9. We are, thus, constrained to consider it to be a case of clearances having been effected without placing true facts before the Excise authorities and to that extent it has to be considered to be a case of clandestine removals, and in view of the standing of the appellants inasmuch as they were not new in the field nor confined to only one small place, their plea that they were ignorant of the notification, does not sound convincing. The authorities cited by the learned counsel for the appellant; namely, that of Madras High Court in the case of Murgan & Company, Pudukottai v. Deputy Collector of Central Excise, Tiruchirapalli (1977 ELT J193) and that of Government of India, in the case of M/s. Dabur (Dr. S.K. Burmari) Private Ltd., Calcutta (1980 CENCUS 29-D)--1980 ELT 117 would not apply to the facts of the present case, and the period of demand cannot be restricted to six months. The case of Mis. Hindustan Steel Ltd. v. State of Orissa reported as AIR 1970 SC 253 on which also the learned counsel placed reliance does not seem to have any bearing on this issue. We are, therefore, of the considered view that this being a case of suppression of information and clearances having -been effected without revealing true facts, Rule 9(2) has been rightly invoked and that whole of the duty has been rightly demanded and confirmed. To the extent, it relates to the duty demanded, we therefore, dismiss the appeal. The quantum of redemption fine having not been questioned, the same also becomes a concluded issue.

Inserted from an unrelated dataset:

r2SCAN+U gives sodium cuprate(III) (R3̄m) a shear modulus G of 79 GPa and a Young's modulus of 197 GPa. r2SCAN+U predicts that Mg₆Mo₂O₉ (P3̄1m) has a shear modulus G of 116 GPa and a Young's modulus of 279 GPa. r2SCAN+rVV10 gives BaPbSn (P2/m) a shear modulus G of 20 GPa and a Young's modulus of 51 GPa. r²SCAN gives LiCuMn3Se4 (P-42m) a shear modulus G of 16 GPa and a Young's modulus of 44 GPa. r2SCAN+rVV10 predicts that cadmium(II) bromide (Pa3̄) has a shear modulus G of 16 GPa and a Young's modulus of 42 GPa. r2SCAN+U predicts that SrAcFeReO6 (P4/mmm) has a shear modulus G of 86 GPa and a Young's modulus of 222 GPa. r²SCAN gives MgZrN₂ (I4₁/amd) a shear modulus G of 143 GPa and a Young's modulus of 345 GPa. r²SCAN predicts that Zn₄O₂NF (I4̄) has a shear modulus G of 35 GPa and a Young's modulus of 97 GPa. r²SCAN predicts that NaMnCuAsTe (P3m1) has a shear modulus G of 17 GPa and a Young's modulus of 45 GPa. r²SCAN gives Ni2Pd4CuAu (P4/mmm) a shear modulus G of 53 GPa and a Young's modulus of 146 GPa. r²SCAN predicts that ZnBe₂Si₃N₆ (Pm) has a shear modulus G of 156 GPa and a Young's modulus of 382 GPa. r²SCAN predicts that lithium tetrahydroborate (P4₂/n) has a shear modulus G of 7 GPa and a Young's modulus of 19 GPa.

10. The only aspect remaining to be considered is that of penalty.

Although we feel that the plea of lack of mens rea does not carry conviction, in the light of the facts discussed above; namely, Declaration filed by the appellants was conveniently vague, and the plea of ignorance of the notification fails to impress, and the lower authorities have rightly considered it to be a fit case for imposition of penalty also, but considering the amount of duty liability to be only Rs. 65,817.63, the penalty imposed to the tune of Rs. 1.5 lakhs seems to be little out of proportion. The appeal is, therefore, allowed only partly to the effect that the amount of penalty shall also stand reduced, to equal to the amount of duty; namely, Rs. 65,817.63.